■ Required work ■
- 1) According to the page excerpt below, how long did the computation for 200 incident angles take without acceleration?
- 2) List all the average flux errors reported in the page excerpt, each with the letter of its panel in Fig. 7.

■ Page excerpt ■
• • • • •

Fig. 7 (a) 30-interface structure. Reflection (blue solid line) and transmission (red dashed line) as a function of incident angle from −π to 0 for: (b) ω = 2 with periodic ε = {1, 4, 1, 4,···, 4, 1, 4, 1}, average flux error 8.3 × 10⁻⁹; (c) ω = 2 with ε₁ = 1 and all other ε_i random between 1 and 4, average flux error 1.3 × 10⁻¹⁰; (d) same structure as (b) but ω = 10, average flux error 4.7 × 10⁻⁷; and (e) same structure as (c) but ω = 10, average flux error 4.1 × 10⁻¹⁰. (Color online.)

Download Full Size | PDF

First, ω = 2 (0.3 wavelengths per period) and periodic permittivities ε = {1, 4, 1, 4,···, 4, 1} are considered. The spectrum clearly shows Bragg mirror or Fabry-Perot characteristics (there are ranges of incident angles that have total reflection), and symmetry, in Fig. 7(b). Because the wavelength is larger than the geometric features, the interface shape does not play an important role in determining the scattering. However, when ε_i are set to random numbers between 1 and 4, the total reflection regime disappears in Fig. 7(c). Since ωd/π < 1, essentially no benefit comes from multiple angles sharing α values, but precomputation of matrix blocks does help. For 200 incident angles, the computation took 50 sec to produce with acceleration but 352 sec without, a 7× speed-up.

• • • • •

■ Stored data ■
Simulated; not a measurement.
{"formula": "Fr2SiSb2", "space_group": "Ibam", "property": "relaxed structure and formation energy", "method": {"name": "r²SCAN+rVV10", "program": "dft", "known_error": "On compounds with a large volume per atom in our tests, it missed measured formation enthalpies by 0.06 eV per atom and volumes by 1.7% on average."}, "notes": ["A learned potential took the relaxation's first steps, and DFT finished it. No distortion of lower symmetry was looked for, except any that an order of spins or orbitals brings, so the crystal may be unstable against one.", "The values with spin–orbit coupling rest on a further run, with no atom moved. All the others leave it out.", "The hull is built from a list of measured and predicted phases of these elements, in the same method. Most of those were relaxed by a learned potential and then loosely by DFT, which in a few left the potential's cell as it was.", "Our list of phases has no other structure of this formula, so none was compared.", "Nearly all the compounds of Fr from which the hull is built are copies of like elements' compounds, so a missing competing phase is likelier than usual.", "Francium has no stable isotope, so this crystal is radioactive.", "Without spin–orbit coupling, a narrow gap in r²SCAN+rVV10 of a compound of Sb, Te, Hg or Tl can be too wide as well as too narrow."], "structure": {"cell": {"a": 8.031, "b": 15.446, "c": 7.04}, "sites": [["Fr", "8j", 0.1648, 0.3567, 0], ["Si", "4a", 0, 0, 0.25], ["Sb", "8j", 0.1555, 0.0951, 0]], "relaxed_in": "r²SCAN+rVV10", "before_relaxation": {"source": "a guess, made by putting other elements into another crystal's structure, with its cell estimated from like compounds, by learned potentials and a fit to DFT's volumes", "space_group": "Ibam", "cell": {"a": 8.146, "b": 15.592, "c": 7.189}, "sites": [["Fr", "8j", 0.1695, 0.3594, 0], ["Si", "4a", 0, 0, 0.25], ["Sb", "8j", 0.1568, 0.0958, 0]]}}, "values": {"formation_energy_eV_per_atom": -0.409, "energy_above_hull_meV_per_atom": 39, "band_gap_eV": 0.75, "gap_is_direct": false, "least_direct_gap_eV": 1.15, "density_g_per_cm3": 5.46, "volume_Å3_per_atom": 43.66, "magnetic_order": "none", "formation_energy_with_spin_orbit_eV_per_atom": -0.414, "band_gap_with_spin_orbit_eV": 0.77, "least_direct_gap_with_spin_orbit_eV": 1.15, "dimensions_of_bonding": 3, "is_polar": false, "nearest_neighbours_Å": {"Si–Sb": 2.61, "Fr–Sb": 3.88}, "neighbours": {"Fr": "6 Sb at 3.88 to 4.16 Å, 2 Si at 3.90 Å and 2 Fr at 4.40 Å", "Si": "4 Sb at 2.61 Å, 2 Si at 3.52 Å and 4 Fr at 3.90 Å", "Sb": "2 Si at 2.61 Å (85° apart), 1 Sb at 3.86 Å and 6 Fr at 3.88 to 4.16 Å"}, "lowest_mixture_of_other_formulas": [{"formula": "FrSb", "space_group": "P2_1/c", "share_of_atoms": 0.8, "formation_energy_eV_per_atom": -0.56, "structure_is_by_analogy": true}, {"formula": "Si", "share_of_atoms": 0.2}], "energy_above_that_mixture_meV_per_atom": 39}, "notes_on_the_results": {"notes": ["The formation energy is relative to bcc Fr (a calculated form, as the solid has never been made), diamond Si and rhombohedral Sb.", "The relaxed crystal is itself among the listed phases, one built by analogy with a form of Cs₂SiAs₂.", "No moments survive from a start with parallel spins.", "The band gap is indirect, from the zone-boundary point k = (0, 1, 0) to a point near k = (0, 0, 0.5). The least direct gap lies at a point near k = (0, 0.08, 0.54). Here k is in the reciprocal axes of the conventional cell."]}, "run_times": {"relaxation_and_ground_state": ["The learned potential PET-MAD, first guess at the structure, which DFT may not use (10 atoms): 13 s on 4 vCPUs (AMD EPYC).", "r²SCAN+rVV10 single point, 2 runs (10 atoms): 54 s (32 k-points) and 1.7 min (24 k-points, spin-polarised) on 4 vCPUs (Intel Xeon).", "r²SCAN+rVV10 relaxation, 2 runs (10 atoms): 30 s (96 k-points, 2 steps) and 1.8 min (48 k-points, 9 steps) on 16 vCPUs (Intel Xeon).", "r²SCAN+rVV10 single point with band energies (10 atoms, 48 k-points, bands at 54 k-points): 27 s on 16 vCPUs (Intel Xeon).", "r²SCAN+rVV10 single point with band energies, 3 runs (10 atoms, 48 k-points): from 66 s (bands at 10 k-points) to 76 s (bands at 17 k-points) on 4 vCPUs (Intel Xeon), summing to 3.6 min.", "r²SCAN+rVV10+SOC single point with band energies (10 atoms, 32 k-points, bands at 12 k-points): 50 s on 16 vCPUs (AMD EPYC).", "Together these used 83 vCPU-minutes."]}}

• • • • •

■ Results of the tasks ■
- 1) It took 352 seconds.

- 2) The average flux errors are 8.3 × 10⁻⁹ for (b), 1.3 × 10⁻¹⁰ for (c), 4.7 × 10⁻⁷ for (d), and 4.1 × 10⁻¹⁰ for (e).